They're JUST a Few Minutes Late : The Ramifications
I’ve come to realize that not everyone lives by the mantra of “ 5 minutes early is on time, on time is late and late is not an option”. One of my parents always operated this way while the other just showed up and timelines were a suggestion. So, I understand it can be challenging to corral people to be on time but I hope through showing the ramifications of tardiness as well as ways to curb it that a beneficial resolution for an easy flowing wedding day can be met.
It’s only a few minutes is something we hear all the time and when we hear it… we know it’s a lie. Not intentionally but rarely is it ever just five minutes. Even if it was only five minutes, if everyone operated this way that compounds! Let’s say that you + 5 adults are receiving hair services. The artist would need 4 hours and 45 minutes. If everyone ran 5 minutes late that’s adding a full 30 minutes! Suddenly the photographers are there and ready for you to get into wardrobe or do cute group shots in PJ’s on the bed… but we’re finishing because time compounded.
More realistically though is that not everyone will run late. Some may run late (+ 5-10 minutes) while others will need to grab something or use the restroom once the process has already began (+5-10 minutes). Some will want adjustments ( +10 or more minutes) which is totally fine but it does take time. Some will surprise us with extensions to be clipped in never previously mentioned ( +10-15minutes ). If even half outhouse happen in the above mentioned example ( marrier + 5 adults) or some combination of these things that will be an addition of 20 to 35 minutes and again we’re back to being late.
Of course we try to recover time but depending upon hair types, lengths and styles requested that’s not always possible. One late person’s time can for the most part be recovered but the more time hiccups the harder it is to claw back the clock.
Some may say, “ finish with more buffer time” and if it’s possible we do. Typically we plan to be doing touch ups when the photographers arrive. We can always stretch out touch ups for the right pic and the actual work is already done. However, not everyone always has that flexibility because of the limited time they can start. If a venue won’t let you in until 9 am and you need to be ready at 2 pm then after set up ( 15 minutes) we are coming into the finish right as the clock strikes done.

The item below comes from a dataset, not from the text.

["Si", 0.1667, 0.6667, 0.1486], ["Si", 0.3333, 0.0, 0.1486], ["Si", 0.1667, 0.1667, 0.1486], ["Si", 0.3333, 0.5, 0.1486], ["Si", 0.5, 0.8333, 0.1486], ["Si", 0.5, 0.3333, 0.1486], ["Si", 0.6667, 0.6667, 0.1486], ["Si", 0.8333, 0.0, 0.1486], ["Si", 0.6667, 0.1667, 0.1486], ["Si", 0.8333, 0.5, 0.1486], ["Si", 0.0, 0.8333, 0.1486], ["Si", 0.0, 0.3333, 0.1486], ["C", 1.0, 0.5, 0.1608], ["C", 0.1667, 0.8333, 0.1608], ["C", 0.0, 0.0, 0.1608], ["C", 0.1667, 0.3333, 0.1608], ["C", 0.3333, 0.6667, 0.1608], ["C", 0.3333, 0.1667, 0.1608], ["C", 0.5, 0.5, 0.1608], ["C", 0.6667, 0.8333, 0.1608], ["C", 0.5, 1.0, 0.1608], ["C", 0.6667, 0.3333, 0.1608], ["C", 0.8333, 0.6667, 0.1608], ["C", 0.8333, 0.1667, 0.1608], ["Si", 1.0, 0.5, 0.1981], ["Si", 0.1667, 0.8333, 0.1981], ["Si", 0.0, 0.0, 0.1981], ["Si", 0.1667, 0.3333, 0.1981], ["Si", 0.3333, 0.6667, 0.1981], ["Si", 0.3333, 0.1667, 0.1981], ["Si", 0.5, 0.5, 0.1981], ["Si", 0.6667, 0.8333, 0.1981], ["Si", 0.5, 1.0, 0.1981], ["Si", 0.6667, 0.3333, 0.1981], ["Si", 0.8333, 0.6667, 0.1981], ["Si", 0.8333, 0.1667, 0.1981], ["C", 0.1667, 0.6667, 0.2105], ["C", 0.3333, 0.0, 0.2105], ["C", 0.1667, 0.1667, 0.2105], ["C", 0.3333, 0.5, 0.2105], ["C", 0.5, 0.8333, 0.2105], ["C", 0.5, 0.3333, 0.2105], ["C", 0.6667, 0.6667, 0.2105], ["C", 0.8333, 0.0, 0.2105], ["C", 0.6667, 0.1667, 0.2105], ["C", 0.8333, 0.5, 0.2105], ["C", 0.0, 0.8333, 0.2105], ["C", 0.0, 0.3333, 0.2105], ["H", 0.1667, 0.6667, 0.2315], ["H", 0.3333, 0.0, 0.2315], ["H", 0.1667, 0.1667, 0.2315], ["H", 0.3333, 0.5, 0.2315], ["H", 0.5, 0.8333, 0.2315], ["H", 0.5, 0.3333, 0.2315], ["H", 0.6667, 0.6667, 0.2315], ["H", 0.8333, 0.0, 0.2315], ["H", 0.6667, 0.1667, 0.2315], ["H", 0.8333, 0.5, 0.2315], ["H", 0.0, 0.8333, 0.2315], ["H", 0.0, 0.3333, 0.2315], ["Sr", 0.1543, 0.7105, 0.8206], ["Sr", 0.7572, 0.4863, 0.82], ["O", 0.6615, 0.8369, 0.967], ["Sr", 0.1215, 0.0806, 0.5972], ["O", 0.1433, 0.8569, 0.5729], ["O", 0.1762, 0.764, 0.8749], ["O", 0.13, 0.38, 0.63], ["O", 0.9305, 0.775, 0.848], ["Sr", 0.2832, 0.08, 0.6724], ["Sr", 0.7562, 0.1433, 0.7916], ["O", 0.0308, 0.4029, 0.6842], ["O", 0.56, 0.222, 0.6688], ["O", 0.2327, 0.5384, 0.8324], ["O", 0.4854, 0.9351, 0.6384], ["O", 0.9618, 0.5251, 0.7935], ["Sr", 0.5187, 0.2008, 0.6049], ["Ga", 0.2083, 0.2997, 0.9023], ["O", 0.7217, 0.0594, 0.6832], ["O", 0.9412, 0.9155, 0.7543], ["O", 0.4284, 0.8698, 0.8436], ["Ga", 0.9762, 0.6834, 0.8731], ["O", 0.8972, 0.4926, 0.8606], ["O", 0.3737, 0.337, 0.9205], ["Sr", 0.1525, 0.6357, 0.9364], ["Sr", 0.0171, 0.8934, 0.94], ["O", 0.5558, 0.088, 0.7639], ["O", 0.7135, 0.8193, 0.5708], ["O", 0.9213, 0.6204, 0.908], ["O", 0.6534, 0.6708, 0.6744], ["O", 0.3405, 0.6733, 0.968], ["Sr", 0.4026, 0.0882, 0.7998], ["O", 0.7688, 0.2089, 0.6322], ["Sr", 0.0011, 0.9735, 0.8008], ["O", 0.3416, 0.1805, 0.5718], ["Sr", 0.5772, 0.197, 0.7191], ["Ga", 0.8193, 0.4169, 0.8946], ["O", 0.6353, 0.3686, 0.9009], ["O", 0.2415, 0.2925, 0.8671], ["O", 0.1158, 0.6446, 0.646], ["O", 0.1242, 0.5817, 0.7334], ["O", 0.9134, 0.974, 0.6267], ["Ga", 0.168, 0.51, 0.6561], ["O", 0.724, 0.6247, 0.7662], ["O", 0.7165, 0.5155, 0.6307], ["O", 0.1733, 0.339, 0.968], ["O", 0.3377, 0.9546, 0.7113], ["Sr", 0.977, 0.6755, 0.7578], ["O", 0.7177, 0.8913, 0.7918], ["Ga", 0.9667, 0.4125, 0.719], ["Sr", 0.2434, 0.3868, 0.7112], ["Sr", 0.4023, 0.8315, 0.7516], ["O", 0.9795, 0.151, 0.8285], ["O", 0.1455, 0.3076, 0.5723], ["O", 0.1591, 0.4437, 0.9054], ["Sr", 0.9515, 0.2296, 0.9395], ["Sr", 0.2551, 0.3269, 0.8207], ["O", 0.9918, 0.5401, 0.5714], ["O", 0.3352, 0.5553, 0.6736], ["Sr", 0.6461, 0.0852, 0.8642], ["Sr", 0.4881, 0.1483, 0.9321], ["Sr", 0.8787, 0.0385, 0.7185], ["Sr", 0.5378, 0.7964, 0.6841], ["O", 0.4935, 0.9917, 0.5745], ["Sr", 0.4984, 0.6899, 0.8143], ["Sr", 0.4992, 0.4298, 0.6607], ["O", 0.9843, 0.0358, 0.9689], ["O", 0.3308, 0.6508, 0.5742], ["O", 0.4602, 0.363, 0.7186], ["O", 0.4373, 0.0754, 0.8851], ["O", 0.8341, 0.2538, 0.8972], ["O", 0.5299, 0.5076, 0.5709], ["O", 0.9884, 0.4646, 0.9664], ["O", 0.6429, 0.2189, 0.8269], ["Sr", 0.9712, 0.1664, 0.6573], ["O", 0.8456, 0.6883, 0.9668], ["Sr", 0.6751, 0.5278, 0.9376], ["Sr", 0.8255, 0.4221, 0.6617], ["O", 0.327, 0.1692, 0.9676], ["Sr", 0.4727, 0.2985, 0.865], ["Ga", 0.3202, 0.942, 0.8614], ["O", 0.4903, 0.4952, 0.9687], ["Sr", 0.7212, 0.6139, 0.7147], ["O", 0.8085, 0.4315, 0.7134], ["Ga", 0.7365, 0.8043, 0.7619], ["Sr", 0.1541, 0.7253, 0.6935], ["Sr", 0.3411, 0.662, 0.8791], ["Ga", 0.3309, 0.3348, 0.9549], ["O", 0.4557, 0.8029, 0.9169], ["O", 0.5141, 0.461, 0.8212], ["O", 0.965, 0.7669, 0.6947], ["Sr", 0.0468, 0.0305, 0.8642], ["O", 0.3186, 0.2146, 0.6302], ["Sr", 0.4741, 0.4341, 0.7673], ["O", 0.6529, 0.3288, 0.9657], ["Sr", 0.2749, 0.7877, 0.604], ["Sr", 0.1184, 0.4507, 0.7749], ["Sr", 0.949, 0.3462, 0.5979], ["Ga", 0.6222, 0.0958, 0.6568], ["Sr", 0.868, 0.7651, 0.6521], ["O", 0.2074, 0.8563, 0.7784], ["O", 0.9673, 0.2722, 0.7402], ["Sr", 0.1979, 0.0398, 0.7404], ["O", 0.6862, 0.3463, 0.5714], ["O", 0.8278, 0.1419, 0.5711], ["Sr", 0.0273, 0.3546, 0.8593], ["O", 0.254, 0.1935, 0.7803], ["O", 0.0557, 0.1134, 0.9099], ["O", 0.1679, 0.8335, 0.9655], ["O", 0.6437, 0.8117, 0.7312], ["O", 0.1208, 0.1433, 0.6954], ["Ga", 0.5005, 0.8241, 0.9511], ["Sr", 0.7734, 0.5924, 0.5877], ["Sr", 0.6912, 0.9648, 0.6039], ["O", 0.5108, 0.9928, 0.9665], ["O", 0.2471, 0.0297, 0.8394], ["O", 0.3738, 0.5904, 0.7741], ["Sr", 0.3392, 0.4468, 0.6005]]}, "definitions": "The barrier for holes is the channel's valence edge less the insulator's, and that for electrons is the insulator's conduction edge less the channel's. By our own rule, the glass's valence edge passes over one filled level for every 20 anions, which in oxides usually puts it 0.2 to 0.7 eV under the highest, and with nitrogen can put it further. Its conduction edge passes over up to as many empty levels that are spread over fewer than ten atoms.", "run_times": ["r²SCAN and HSE06 on the channel's crystal (8 atoms): 8 s on 16 vCPUs (Intel Xeon).", "melt, quench and vibrations of the glass with PET-MAD, 6 runs (105 atoms): 893 to 1,102 s each on 4 vCPUs (Intel Xeon).", "r²SCAN relaxation of the glass in the DFT code, 6 runs (105 atoms): 218 to 1,026 s each on 16 vCPUs (AMD EPYC, Intel Xeon).", "levels of the glass in the DFT code, once with HSE06 and twice with dielectric-dependent PBE0, 6 runs (105 atoms): 421 to 1,107 s each on 16 vCPUs (AMD EPYC, Intel Xeon).", "melt and quench of the insulator on the channel with PET-MAD, 10 runs (285 atoms): 1,102 to 1,656 s each on 16 vCPUs (AMD EPYC).", "r²SCAN relaxation of the stack in the DFT code, 10 runs (381 atoms): 275 to 847 s each on 16 vCPUs (AMD EPYC, Intel Xeon)."]}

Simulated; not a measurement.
{"reaction": "ZnCl2(CO) → ZnCl2 + CO", "what": "Loss of CO from carbonyldichlorozinc as a neutral molecule, in the gas", "ligands": {"CO": "carbonyl"}, "about": "Each species is calculated as one uncharged molecule in vacuum, in its lowest form found, whatever its form in a real solid, liquid or vapour. Molecules are chosen to fill series, and some have never been made.", "series": ["Loss of CO from MCl2(CO) as a neutral molecule, in the gas", "Loss of L from ZnCl2L as a neutral molecule, in the gas", "Loss of CO from Zn(CO)Z2 as a neutral molecule, in the gas"], "method": {"program": "The DFT code, in Gaussian basis sets, with all electrons and scalar relativity (X2C).", "structures": "Shapes, conformers and spins were searched with the learned potential OrbMol-v2. The lowest few of each spin were then relaxed in PBE0-D3(BJ), which also gave the harmonic vibrations. That used x2c-TZVPPall on C and H, and the energies' basis on other atoms.", "energies": "Single points on those structures, each with a search for lower electronic states, in x2c-TZVPPall (quadruple zeta from K on) with added diffuse functions, and with no counterpoise correction. Open shells are unrestricted, and so is a singlet where that lowers it. Each species has the spin that is lowest in ωB97M-V, which is the main method. ωB97M(2) is a double hybrid.", "CCSD(T)": "On restricted Hartree–Fock orbitals, in x2c-TZVPPall, plus MP2's change on going to x2c-QZVPPall with added diffuse functions. Hf to Hg instead have cc-pwCVTZ-PP and cc-pwCVQZ-PP, with core potentials. The valence is correlated, with any shells just under it, and the rest is frozen. It isn't extrapolated to a complete basis.", "thermal_terms": "An ideal gas at 1 bar, of rigid rotors with PBE0-D3(BJ)'s unscaled harmonic vibrations. The entropy of modes under about 100 cm⁻¹ is damped by Grimme's formula. Only one conformer counts, so entropies and free energies of floppy molecules are rough. All the methods share these terms, and the spin–orbit shift.", "charges_and_bond_orders": "Intrinsic charges and spin populations come from the DFT code's own form of intrinsic atomic orbitals, and bond orders are Wiberg–Mayer indices in similar orbitals.", "spin_orbit_coupling": "Only degenerate radicals' first-order lowering is counted, from their PBE0 orbitals, or for a free atom from the DFT code's built-in PBE atom."}, "check_against_measurements": "This reaction counts as unchecked, as the check had too few cases like it. On 25 measured binding enthalpies of neutral ligands (mostly CO on transition metals, and amines and ethers on group 13), ωB97M-V is off by a mean of 13 kJ/mol (12%), and misses the marks that were set beforehand.", "check_of_the_search": "Of 139 random reactions that were searched again, with 2.5 times the effort and other random starts, 0 of 263 species and 2 of 32 saddles came out over 4 kJ/mol lower. The largest fall in a barrier was 41 kJ/mol (13%). The reaction enthalpies moved by a mean of 0.1 kJ/mol (0.04%). That leaves out 1 whose repeat hadn't ended.", "products_less_reactants": {"enthalpy_at_298_K_kJ_per_mol": {"ωB97M-V": 13.6, "PBE0-D3(BJ)": 16.9, "r²SCAN-D4": 17.9, "ωB97M(2)": 15.3, "CCSD(T)": 17.5}, "agreement": "The 5 values agree on its sign. They span 4 kJ/mol, or 32% of ωB97M-V's.", "its_parts_kJ_per_mol": {"ωB97M-V electronic energy": 16.6, "spin–orbit shift": 0.0, "PBE0-D3(BJ) zero-point energy": -2.9, "heating to 298 K": -0.1}, "PBE0-D3(BJ)_entropy_at_298_K_J_per_mol_K": 99, "ωB97M-V_Gibbs_energy_at_1_bar_kJ_per_mol": {"298 K": -16, "500 K": -38, "700 K": -59}, "D3(BJ)_dispersion's_part_of_PBE0's_value_kJ_per_mol": 5.5}, "the_broken_bond_in_PBE0-D3(BJ)": {"ligand": "CO", "distances_Å": {"Zn–C": 2.486}, "bond_order": 0.09, "relaxed_force_constant_N_per_m": 11, "ligand's_intrinsic_charge_e": 0.02, "ligand's_Bader_charge_e": 0.05, "electronic_energy_to_part_the_unrelaxed_fragments_kJ_per_mol": 27, "their_relaxation_afterwards_kJ_per_mol": {"the rest": -7, "the ligand": 0}}, "ceilings_on_the_rate": {"method": "A rough ceiling, as no path was searched: the equilibrium constant, times the rate at which the two products would rejoin if every collision of hard spheres 5 Å across did so, and at most kT/h. A barrier to rejoining, a change of spin or the need to line up makes the real rate lower, perhaps by powers of ten. It's the forward rate alone, in the high-pressure limit, so a small molecule at a reactor's pressure can be far slower, and a surface far faster. The rates aren't checked against measurements, and an error of 10 kJ/mol changes one 8-fold at 300 °C. The methods share their entropies, whose error can be tenfold too, and isn't in the spread.", "200 °C": "In every method it's at the cap that kT/h sets, 10^13.0 per s, so the energies don't limit it.", "300 °C": "In every method it's at the cap that kT/h sets, 10^13.1 per s, so the energies don't limit it.", "400 °C": "In every method it's at the cap that kT/h sets, 10^13.1 per s, so the energies don't limit it."}, "species": [{"species": "ZnCl2(CO)", "name": "carbonyldichlorozinc", "formula": "CCl2OZn", "spin": "singlet", "starts_relaxed": {"by the learned potential": 32, "by DFT, until clearly higher": 4}, "in_PBE0-D3(BJ)": {"bonds_to_the_centre": [{"ligand": "Cl", "count": 2, "distances_Å": {"Zn–Cl": 2.092}, "bond_order": 0.47, "relaxed_force_constant_N_per_m": 231, "ligand's_intrinsic_charge_e": -0.69}, {"ligand": "CO", "count": 1, "distances_Å": {"Zn–C": 2.486}, "bond_order": 0.09, "relaxed_force_constant_N_per_m": 11, "ligand's_intrinsic_charge_e": 0.02}], "angles_degrees": {"C–Zn–Cl": [98], "Cl–Zn–Cl": [164]}, "centre's_charge_e": {"intrinsic": 1.35, "Bader": 1.12}, "dipole_moment_D": 2.43, "highest_filled_level_eV": -8.83, "orbital_gap_eV": 6.59, "zero_point_energy_kJ_per_mol": 22.8, "entropy_at_298_K_J_per_mol_K": 373, "strongest_harmonic_infrared_bands_[cm⁻¹,km/mol]": [[115, 1], [146, 1], [352, 3], [490, 76], [2282, 83]], "atoms_Å": "Zn 0.000 0.000 0.000; Cl -0.293 1.000 -1.813; Cl 0.834 -0.752 1.765; C -2.247 -1.046 0.198; O -3.254 -1.524 0.285"}}, {"species": "ZnCl2", "name": "zinc dichloride", "formula": "Cl2Zn", "spin": "singlet", "starts_relaxed": {"by the learned potential": 8, "by DFT, until clearly higher": 3}, "in_PBE0-D3(BJ)": {"bonds_to_the_centre": [{"ligand": "Cl", "count": 2, "distances_Å": {"Zn–Cl": 2.066}, "bond_order": 0.51, "relaxed_force_constant_N_per_m": 273, "ligand's_intrinsic_charge_e": -0.67}], "angles_degrees": {"Cl–Zn–Cl": [180]}, "centre's_charge_e": {"intrinsic": 1.34, "Bader": 1.11}, "dipole_moment_D": 0.0, "highest_filled_level_eV": -9.17, "orbital_gap_eV": 7.49, "zero_point_energy_kJ_per_mol": 6.6, "entropy_at_298_K_J_per_mol_K": 274, "strongest_harmonic_infrared_bands_[cm⁻¹,km/mol]": [[109, 24], [519, 76]], "atoms_Å": "Zn 0.000 0.000 0.000; Cl 1.932 -0.176 0.710; Cl -1.933 0.175 -0.709"}}, {"species": "CO", "name": "carbon monoxide", "formula": "CO", "smiles": "[C-]#[O+]", "spin": "singlet"}], "run_times": ["search over shapes, conformers and spins, with the learned potential OrbMol-v2, 3 runs (2 to 5 atoms): 10 to 37 s each on 4 vCPUs (AMD EPYC, Intel Xeon).", "PBE0-D3(BJ) relaxations and vibrations, in the DFT code, 3 runs (2 to 5 atoms): 6 to 143 s each on 4 vCPUs (AMD EPYC).", "single points in four functionals, with PBE0's charges and bond orders, in the DFT code, 3 runs (2 to 5 atoms): 9 to 37 s each on 4 vCPUs (AMD EPYC).", "CCSD(T) in a triple-zeta basis, and MP2 in a quadruple-zeta one, in the DFT code (5 atoms): 36 s on 8 vCPUs (AMD EPYC).", "CCSD(T) in a triple-zeta basis, and MP2 in a quadruple-zeta one, in the DFT code, 2 runs (2 to 3 atoms): 3 to 9 s each on 4 vCPUs (AMD EPYC).", "PBE0-D3(BJ) single points of the two unrelaxed fragments, in the DFT code (3 atoms): 4 s on 4 vCPUs (AMD EPYC)."]}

What can you do? I FULLY believe tardiness can be prevented and as someone related to a perpetually tardy person who wasn’t tardy at my wedding I may know a thing or two about wrangling.
First, emphasize the importance of timelines and even provide them our morning guide so they won’t forget anything when it comes time to sit in the chair. Tell them if they are too late ( in our book that’s 10 minutes) we will swap someone else into their slot and they will be bumped to when it’s logical (ie not necessarily next if we’re also balancing makeup schedule).
Secondly, if you know someone is always late, request they are put at the end of the timeline. That way they have the whole day to do their other things and arrive on time. Likely receiving reminders throughout the day of their approaching time slot too. By them being at the end if they are late the only person they are impacting style wise is themselves. That may sound harsh but it does the most damage control for the timeline as a whole.
Finally there is the option of a fake timeline. Present your perpetually tardy people with a timeline to where their time slot is a full 30-60 minutes before what it really is. Or just tell them you need to be here by 12pm, while you know their slot isn’t until 1pm. Now, this only works if someone isn’t going to compare their timeline with anyone else’s . This is what I did with my family member and while it may sound a bit deceitful it worked. She was on time, we didn’t run late, neither of us were stressed because of tardiness and we didn’t get frustrated with one another on my wedding day because of tardiness. So in my eyes it was worth it and I know for a fact other couples have also implemented this strategy after I told them because it works.
So repeat after me: “I will do my best to be on-time and prepared for services. If I’m not I understand the consequential stress is my own doing”. In all seriousness I hope this put timelines into perspective because ultimately we want you to have an amazing and stress free day. I absolutely believe to achieve that we eliminate gunk that can frazzle us. So, let’s plan to have a super zen wedding morning with these easy steps.